8th March – International Women’s Day
Spotlight interview with Fabia Gutiérrez Reyes (Honduras- CUTH)
Brussels, 5 March 2006 (ICFTU OnLine): On March 8, 2006, the ICFTU will launch the second phase of its global campaign to organise women workers. Women working in the informal economy are a primary target of this campaign (*).
Fabia Gutiérrez Reyes, Organising Secretary of the Central Unitaria de Trabajadores de Honduras (CUTH), denounces the human and trade union rights violations faced by the women working in the maquilas of Honduras, and the impact on their reproductive health. To mark International Women’s Day on 8 March, the Honduran trade union confederation, CUHT, plans to draw attention to the issue of respect of the rights of women working in EPZs.
What proportion of EPZ workers are women and how many are unionised?
According to our census of Honduran maquilas, they employ around 135,000 workers. 75% of these are women, which represents 101,250 jobs. In the cutting [apparel] section, the zones employing the most women are Choloma, Villanueva, Naco and Progreso. Over 260 companies are operating in these EPZs. Only 12% of the workers are unionised, and 8% of these are women.
Could you describe the working conditions and the problems they create?
There have been numerous complaints and studies regarding the deterioration in female workers’ health. This is the result of the appalling health and safety and working conditions. The long hours and dual workload (paid and domestic) endured by the women working in the maquilas have a serious impact on their physical and mental health.
For the unions, the main consequences and problems generated by this situation are many and varied: deterioration in the women’s general health, and particularly their reproductive health, violations of their rights, and the impossibility of organising to demand respect for these rights.

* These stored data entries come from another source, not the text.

Simulation summary

| compound | space group | case | method | compression modulus [GPa] | experiment |
|---|---|---|---|---|---|
| h-ScN | P63/mmc | started as wurtzite | PET-OMat-S+D3(BJ) (machine-learned potential) | 165 | ScN (Fm-3m): bulk modulus 221 GPa (powder, synchrotron XRD in a diamond anvil cell to 53.9 GPa) |
| Ge-II | - | - | DFT-PBE | 70 | Ge (Fd-3m): bulk modulus 77.2 GPa |
| InAlBi2 | P3m1, No. 156 | - | DFT-PBE | 34 | - |
| GdTl3 | Pm-3m, No. 221 | - | DFT-PBE | 44 | - |
| Al3GaSb2As2 | Fmm2, No. 42 | - | PET-OMAD-S (machine-learned potential) | 57 | - |
| Sn6SSe3Te2 | P3m1, No. 156 | - | MACE-MPA-0 (machine-learned potential) | 24 | - |
| Ga2In3P3As2 | Imm2, No. 44 | - | GFN1-xTB (tight binding) | 65 | - |
| Si2TeO3 | C2, No. 5 | - | MACE-MPA-0 (machine-learned potential) | 33 | - |
| PdPt3 | Pm-3m, No. 221 | - | DFT-PBEsol | 269 | - |
| Ba2FeTaO6 | P4/mmm, No. 123 | - | PET-OMat-S (machine-learned potential) | 142 | - |
| Sr2MnCoO6 | P4/mmm, No. 123 | - | PET-OMat-S (machine-learned potential) | 122 | - |
| Hf3NbN4 | P4/mmm | - | MACE-MPA-0 (machine-learned potential) | 286 | - |
| Sr2HgP2 | Ibam, No. 72 | - | PET-OMat-S (machine-learned potential) | 46 | - |
| Co3PtSi4 | R3 | - | GFN1-xTB (tight binding) | 147 | - |
| TiAsCl | P3m1, No. 156 | - | PBE+D3(BJ) | 37 | - |
| W2IrPt | Pmm2, No. 25 | - | PET-MAD-S 1.6 (machine-learned potential) | 275 | - |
Simulation summary

Task: estimate the HSE06 ΔSCF result for an O atom (bonded to 1 H at 0.98 Å, 1 Zn at 1.99 Å and 1 In at 2.15 Å; bonded to the added H; 1.5 Å into the amorphous In3GaZn2O8 from the interface) at an O vacancy with added 2 H (charge +4; 2.0 Å into the amorphous In3GaZn2O8 from the interface) in a stack of amorphous In₃GaZn₂O₈ capped with amorphous Al₂O₃ (remark: atoms' shifts narrowly missed their lab check; one small model of the interface; includes a wider rearrangement of the stack; the passivant doesn't stay bonded at the defect).
Answer: core-level O 1s binding-energy shift (relative to the mean line inside the amorphous In3GaZn2O8 without the defect) 2.20 eV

What are the chief obstacles to organising the women in the EPZs? To what extent are the “blacklists” a problem?
It could be said that “blacklisting” is one of the most effective, most successful anti-union practices. Numerous complaints on the matter have been submitted to the government authorities (Labour Ministry and Labour Court), as well as human rights organisations (CODEH – the national human rights commission, and several NGOs). They are in the process of being investigated. We have, nonetheless, noticed that the women are afraid of lodging complaints, for fear of the reprisals they may have to face. The accounts given by a number of women confirm that some of them have found themselves out of a job and unable to find work in another maquila.

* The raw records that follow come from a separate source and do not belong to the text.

crystal; system; theory; remark; electron affinity (EA) [eV]
silver bromide; ultrathin sheet, in the AgI lattice; r2SCAN+D3(BJ); -; 4.27
tin selenide; ultrathin sheet, +2% equibiaxial in-plane strain; DFT-PBE; -; 3.48
Pb2 S1 Se1; ultrathin sheet, +4% uniaxial strain along the shortest lattice vector, other dimensions fixed; DFT (LDA); doubtful; 3.73
Mo1 O6 W1; ultrathin sheet, +2% equibiaxial in-plane strain; DFT-PBE; doubtful; 8.57
Bi3 Sb1 Se6; ultrathin sheet; DFT-r2SCAN; doubtful; 4.94
I1 O3; ultrathin sheet; DFT-PBE; -; 6.16
Cl4 Hg1 Mg1; ultrathin sheet; SCAN; -; 5.10
Mo1 Se4 W1; ultrathin sheet; HSE06@PBE; -; 3.28
Pt1 S2 Se2 Sn1; ultrathin sheet; rev-vdW-DF2; doubtful; 4.64
As1 Ga1 P2; ultrathin sheet, uniaxial strain of +1.5% parallel to the shortest primitive vector; DFT-PBE; doubtful; 5.27
Sb1 Sc1 Se1 Te2; ultrathin sheet, +2.4% equibiaxial in-plane strain; optB88-vdW; doubtful; 4.96
Sn2GeMgO4; sheet, -0.8% uniaxial strain along a shortest lattice vector; DFT-PBEsol; doubtful; 2.16
molybdenum trioxide; ultrathin sheet, +1.5% equibiaxial in-plane strain; DFT-HSE06; -; 6.51
SnGe5S3Se3; sheet; HSEsol; doubtful: the k-points may have missed a band edge, or a crossing of bands; 3.18
tin disulfide; ultrathin sheet; DFT-PBE; -; 5.26
Br1 F1 N2 Ti2; ultrathin sheet; DFT-PBEsol; doubtful; 5.94
Pt1 Se4 Sn1; ultrathin sheet, +2% equibiaxial in-plane strain; optB88-vdW; -; 4.98
PtSe2; sheet, +2.4% uniaxial strain in its plane, at right angles to a shortest lattice vector, other dimensions held; DFT-PBEsol; -; 4.42
cadmium iodide; ultrathin sheet; HSE06@PBE; -; 3.47
Bi1 S6 Sb3; ultrathin sheet; DFT-PBE; doubtful; 3.86
Bi2 Ge1 S2 Te2; ultrathin sheet, uniaxially strained in-plane by +0.8%, normal to a shortest lattice vector; WC; doubtful; 4.70
BiSbS3; sheet; HSE06@PBE; -; 4.91
Bi2 Mn1 Se2 Te2; ultrathin sheet; WC; -; 4.61
As4P3I3; sheet, +1% biaxial strain in its plane; DFT-r2SCAN; doubtful; 5.26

Can you give any concrete examples and the names of the companies involved?
It’s difficult to give the names of the companies in this case. There’s a huge degree of secrecy surrounding the lists being circulated, and no one would want to be caught divulging names. The maquila industry is very powerful; what’s more, those heading it are those heading the country. All the power is in their hands. If this interview had been more confidential, I could have quoted the names. Most of the time they draw up blacklists and use them to repress trade unionists.

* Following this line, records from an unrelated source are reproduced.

DFT results

YNi2Zn3 (space group No. 191), neutral Y(Ni) center, 36-atom supercell, referenced to the pure elements by MACE-MPA-0 (machine-learned potential) → defect formation enthalpy ΔHf 1.68 eV
Cu3AsS4 (space group No. 215), Nb(Cu) center, site fraction 1/12 by DFT (r2SCAN) → unit-cell edge length a 5.336 Å, mean dopant–neighbour distance over the 4 closest atoms 2.301 Å, change in cell volume per atom 4.386 %
L12 PdCu3 (space group Pm-3m) by hybrid DFT (HSE06) → average DOS within approximately ±0.4 eV of the Fermi level 0.244 states/eV per atom
LiTaCoAl (space group No. 216), neutral Ta(Li) center, supercell of 32 atoms by PBEsol+DMFT → largest persistent d-electron local moment in the paramagnet 0.100 Bohr magnetons, max. d-shell μ_inst 1.328 Bohr magnetons
K2Hg2SO3Cl4 (space group No. 11) by DFT (r2SCAN) → E_f -1.42 eV/atom
CuAlSTe (space group Cc), As substituting for Te, 1 in 10 by DD-RSH-CAM (remark: doubtful: a hybrid seldom loses a moment, so this one has probably kept a false state from its start) → calculated maximum gap around the Fermi energy 2.400 eV, calculated gap between the highest occupied and lowest unoccupied levels 0.000 eV, net spin magnetic moment per cell 0.000 Bohr magnetons, largest atomic spin magnetic moment 0.000 Bohr magnetons
TaSiC2 (space group No. 8) by hybrid DFT (HSE06) → calculated band-gap energy 0.00 eV
ScMoO2 (space group R-3m), (10-10) surface, 8.7 Å film by DFT-PBEsol (remark: doubtful: the cells may differ in a second way, such as a distortion that only some of them made, so their differences needn't come from the stated change) → γ_surf 0.78 J/m^2
layered perovskite Sr2RuO4 (space group I4/mmm), (100) surface, 7.7 Å film by DFT (r2SCAN) → γ_surf 1.19 J/m^2
K2PuCl6 (space group No. 12), (1 1 0)-oriented surface, thickness t = 11.7 Å by hybrid DFT (HSE06) (remark: doubtful: the cells may differ in a second way, such as a distortion that only some of them made, so their differences needn't come from the stated change) → EA 5.14 eV
YCuAl2 (space group No. 12) by HSEsol → average DOS within approximately ±0.4 eV of the Fermi level 0.421 states/eV per atom
K4ThO4 (space group No. 12) by hybrid DFT (HSE06) → volume per atom 21.1 Å3/atom
Cs6GaBAs4 (space group No. 5) by DFT (r2SCAN) → E_f -0.56 eV/atom
spinel zinc gallium oxide (space group No. 227) by r2SCAN+rVV10 → calculated maximum gap around the Fermi energy 3.243 eV, calculated gap between the highest occupied and lowest unoccupied levels 3.243 eV
InGaSSe (space group No. 31), (1 1 0)-oriented surface, thickness t = 11.8 Å by hybrid DFT (HSE06) (remark: doubtful: the cells may differ in a second way, such as a distortion that only some of them made, so their differences needn't come from the stated change) → calculated band-gap energy 2.34 eV
TaCo4Al3 (space group I4/mmm) by hybrid DFT (HSE06) → average DOS within approximately ±0.2 eV of the Fermi level 0.242 states/eV per atom, spin polarization near the Fermi level -9.35 %, largest atomic spin magnetic moment 1.013 Bohr magnetons
Zr5RhZn4 (space group No. 123) by r2SCAN+SOC (remark: doubtful: it includes the strain energy of another functional's geometry) → E_f -0.42 eV/atom
Rb2PdSSe (space group Cmc21) by DFT (r2SCAN) → volume per atom 28.9 Å3/atom
La3BiTe2 (space group No. 12) by DFT-PBEsol → volume per atom 33.5 Å3/atom
Fe2Co5Si (space group No. 55), neutral V(Fe) center, 32-atom supercell, referenced to the pure elements by PET-OMat-S (machine-learned potential) → defect formation enthalpy ΔHf 2.02 eV
Zr6PtPd (space group No. 139), (1 0 0)-oriented surface, thickness t = 9.3 Å by DFT (r2SCAN) → average nearest-neighbor distance 2.835 Å, film thickness measured between the outermost atomic centers 7.028 Å, shortest interatomic distance 2.710 Å
Mn2TiS4 (space group No. 12) by SevenNet-l3i5 (machine-learned potential) (remark: without LO-TO splitting) → top zone-centre optical mode 339 cm-1
CoNiGe, (10-10) slab, with a thickness of about 11 Å, orientation given in the ordered crystal's own axes by DFT (r2SCAN) (remark: doubtful) → vacuum work function 4.65 eV
Ti4CrAlN2 (space group P-6m2), neutral Cr-on-Al antisite, 32-atom cell, from the pure elements by DFT-PBEsol → defect formation enthalpy ΔHf 2.00 eV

What strategy is the trade union deploying and what practical measures are being taken to try to organise the women working in these zones?
The first stage consists in paying home visits to various contact people. We set up small study circles. They are groups of five people at the most, people we trust who want to organise so that they can improve their working conditions. We then hold secret meetings. Unionisation has to be very discreet in this sector.
Lastly, we produce information bulletins, posters and brochures.
We also organise awareness raising campaigns, public meetings, training seminars and workshops.
We are also drawing up a system to gather information on the companies: name, origin of the capital, the brands they work with, and the number of men and women they employ.
Do you use the media to exert pressure on the companies and the government?
Yes, we are constantly denouncing the violations and use every means of communication possible: radio, television and the written press.
How do you think the international trade union movement could help you to step up the pressure on companies or the government?
International bodies are very important allies when it comes to lodging complaints and denouncing the constant violations of workers’ rights. Another important source of help would be to exert pressure on the ILO and the other international organisations currently trying to reach the millennium goals.
Interview by Pierre Martinot
Also read the Spotlight Interview with Marcelina Garcia (Nicaragua -FESTMIT/MLSM), “Unions join forces to organise the maquila”, by clicking here.
(*) On 8 March 2006, the ICFTU will be launching the second stage of its global campaign on organising women workers. The campaign is called “Unions for Women, Women for Unions” and is principally targeting women working in export processing zones and the informal economy, and migrant women workers.
The first stage of the campaign, between 2002 and 2004, was led by 60 national centres from 49 different countries. It achieved remarkable results in some countries, including Mauritania, where the number of women trade unionists tripled.